Door's still open and cat flap's closed! I mean it's not exactly rocket science; all he has to do is bang his head up against it and it opens for goodness sake! Meanwhile I'm making myself an object of ridicule and pokey finger fun with the neighbours as I try to demonstrate how easy it is. Well it would be easy if I my head wasn't bigger than the flap.
"This is how you do it Austin"
I mutter as I creak painfully down on my knees and press my nose against the glass, my rear end momentarily eclipsing the mountain vista and darkening the sky over the Great Orme. He just blinks and looks away, embarrassed.
"She's absolutely nothing to do with me".
We both retreat to have a ponder, me with a cup of coffee, he with an all over body wash and general spruce up - have you noticed how cats always resort to cleaning themselves when they are at a disadvantage, embarrassed or want to express disinterest or indifference? It's the cat equivalent of "WhatEvor" and it's a terrible thing. In fact I would go so far as saying that you've never known real rejection until you've been ignored by a cat.

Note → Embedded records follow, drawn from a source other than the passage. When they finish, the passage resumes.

First-principles data

G0W0@r2SCAN, before the exciton run on K₂TeO₃ (space group P3̄, no. 147) finished: one-shot GW bandgap before subtracting the exciton binding energy = 6.21 eV
r²SCAN run on Ta₃GaC₂ (space group P6₃/mmc, no. 194) finished: formation energy per atom = -0.63 eV atom⁻¹
r²SCAN run on Ir₃Te₂Se₆ (space group R3̄, no. 148) finished: V/N = 21.6 Å³/atom
r2SCAN with independent particles and G0W0's gap, at long wavelengths run on zinc-blende CdSe (space group F-43m), gap: G0W0, wavelength: 589, thickness: 50 finished: static refractive index in the independent-particle approximation = 2.44, long-wavelength birefringence in the independent-particle approximation = 0.000 [experimental value: CdSe (P63mc): refractive index 2.4 (at 4300 nm), size of the birefringence 0.019 (single crystal, positive (ne > no))]
BSE on r2SCAN run on Sr₂NI (space group R3̄m, no. 166) finished: nitrogen K-edge XANES linear dichroic signal = 1.43 Mb, BSE core-exciton binding energy of the first N K-edge peak = -0.6 eV
HSE run on double perovskite Ba₂YSbO₆ (remark: without LO-TO splitting) finished: highest phonon wavenumber at q = 0 (without LO–TO splitting) = 773 1/cm
r2SCAN+U run on Cd₂Mn₃O₈(100) surface (space group C2/m, no. 12) finished: E_surf = 0.97 J/m²
r2SCAN+rVV10 run on Nb2CuSi2 (space group C2/m), (20-1) surface finished: E_surf = 1.94 J/m²
r²SCAN run on Ga₂AlAsTe₃(201̄) surface (space group Cm, no. 8) finished: E_surf = 0.44 J/m²
HSE run on α-CsSb finished: formation energy per atom = -0.53 eV atom⁻¹
r²SCAN run on BaPtIn₆ (space group P4/mmm, no. 123) finished: V/N = 26.5 Å³/atom
r2SCAN, from the Fermi surface run on Li₆Hg₃Tl (space group P2₁/m, no. 11) finished: mean plasma energy ħω_p = 4.89 eV
Boltzmann equation in r2SCAN+rVV10 run on Ga₂Te₃ (space group Cc, no. 9), temperature: 600 finished: isotropic average of the lattice thermal conductivity tensor at 600 K (Boltzmann transport, r2SCAN meta-GGA) = 1.53 W/m-K, lowest principal lattice thermal conductivity at 600 K from the phonon Boltzmann equation with r2SCAN force constants = 1.25 W/m-K, r2SCAN Boltzmann-transport lattice thermal conductivity anisotropy (highest/lowest direction) at 600 K = 1.41, average frequency-normalised phonon linewidth at 600 K (Boltzmann transport, r2SCAN) = 2.69 %, off-diagonal share of the lattice thermal conductivity at 600 K from r2SCAN Boltzmann transport = 6.54 %
r²SCAN run on Zr₃GeN₂ (space group P6₃/mmc, no. 194) finished: calculated density = 7.14 g/cm3, E_hull (compound itself excluded from the hull) = 102 meV per atom, cohesion energy = 6.58 eV atom⁻¹, density of states at the Fermi energy = 0.30 per eV per atom
DD-RSH-CAM with spin-orbit coupling run on zinc-blende MgSe (space group F-43m) finished: computed band gap Eg = 4.44 eV [experimental value: band gap 4.05 eV (zinc blende, 300 K)]
r²SCAN run on La₄Co₂Sn₅(101̄) surface (space group C2/m, no. 12) finished: E_surf = 0.82 J/m²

We ran r²SCAN on PbHg2ZnF8 (P2/m) and found that its nearest-neighbour bond length d(Zn–F) is 2.03 angstrom, its nearest-neighbour bond length d(Hg–F) is 2.31 angstrom and its nearest-neighbour bond length d(Pb–F) is 2.46 angstrom.
We ran r²SCAN on In4Ag2Sc (P4/mmm, #123) and found that its worst-axis ρ0λ is 18.3 ×10⁻¹⁶ Ω m².
We ran HSE on BiAgTl2F6 (C2/m, #12) and found that its calculated Eg (direct) is 3.83 eV, its calculated band gap in the presence of spin-orbit coupling is 3.46 eV and its calculated min. direct gap (incl. SOC) is 3.58 eV.
When ZnNi2Nb2 (P4/mbm, #127) is calculated with r²SCAN, the worst-axis ρ0λ is 13.4 ×10⁻¹⁶ Ω m².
First-principles data

formula	symmetry	system	theory	remark	result
LuZnSn2	P4/nmm	(100) surface, 6.4 Å film	DFT-PBEsol	-	density of states within about 0.2 eV of the Fermi energy 0.676 states/eV per atom
Nb2 Pd9 V1	P4/mmm, no. 123	substitutional Mo on the Nb site (Mo_Nb), 1-in-4 replacement	DFT-r2SCAN	doubtful: the average over energy may be far from the value at the Fermi level itself, and can even change the other way	density of states within about 0.4 eV of the Fermi energy 0.580 states/eV per atom; spin polarization ratio near the Fermi energy 56.77 %
Ge1 Ni3 Rh4	I4/mmm, no. 139	(100) surface plane, 9.5 Å thick layer	vdW-DF-C09	-	density of states within about 0.2 eV of the Fermi energy 1.611 states/eV per atom; spin polarization ratio near the Fermi energy -16.81 %; largest local spin magnetic moment μ_spin 0.522 Bohr magnetons
Ga3 Pd2 Rh1 Sc3	P-62m, no. 189	(10-10) surface plane, 6.3 Å thick layer	DFT-PBEsol	-	E_vac − EF 3.8 eV
CaF2-type NiSi2	-	substitutional Ti on the Si site (TiSi), 1-in-16 replacement	SCAN	doubtful: it includes the strain energy of another functional's geometry	substitution energy E_sub -0.7 eV
Mg1 O6 Ta2	P4_2/mnm, no. 136	substitutional H on the O site (HO) (site 2 of 2), 1-in-24 replacement	DFT-r2SCAN	doubtful: the moment doesn't fit the electron count, so bands are partly filled on this k-mesh	net μ_spin per cell 0.523 Bohr magnetons; largest local spin magnetic moment μ_spin 0.052 Bohr magnetons
Hf1 N5 Ti3 V1	R3m, no. 160	substitutional Mn on the vanadium site (Mn_V), 1-in-4 replacement	PET-OMat-S (machine-learned potential)	-	substitution energy E_sub 1.5 eV
Mg2GeO4	Pbam	-	MACE-MPA-0+D3(BJ) (machine-learned potential)	-	wavenumber of the lowest-lying optical phonon at the Brillouin zone centre (negative if imaginary) 87.31 cm-1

Simulation summary

DFT-r2SCAN predicts that the (11-20) surface of PdPt2NiGe2 in P3m1 (4.0 Å film) has a specific surface energy of 1.45 J/m^2. DFT-PBEsol predicts that La substituting for Sr in SrPd2Al in R-3m (1 in 8) has a substitution energy of -0.40 eV. DFT-r2SCAN predicts that silicon at the antimony position in orthorhombic Cs4Au2AsSb in Amm2, no. 38 (1 in 4) has a lattice constant a of 7.032 Å, a lattice constant b of 11.35 Å, a c lattice constant of 7.873 Å, an average distance from the impurity site to the 2 nearest atoms of 2.404 Å and an atomic volume change ΔΩ/Ω0 of -1.218 %. r2SCAN+SOC predicts that the (110) surface of Ti5Te4 in I4/m (14.3 Å film) (remark: doubtful: it includes the strain energy of another functional's geometry) has a specific surface energy of 0.40 J/m^2.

While Austin, with his back to me, studiedly continues with his lick-lick-wipe routine, I spot Tigger emerging from the bushes. He runs up to the summerhouse and sniffs intently around the flap. Hmmmmm? It appears he's a glue sniffer as well as a schnorrer! Maybe, just maybe, this will be enough to induce him to go through? But no, not on your nelly. Having had his fix he went to the door and leaned up against it. Turning back he looks at me as if to say
"In your own time, but I need my kip, like .... errr ... now!"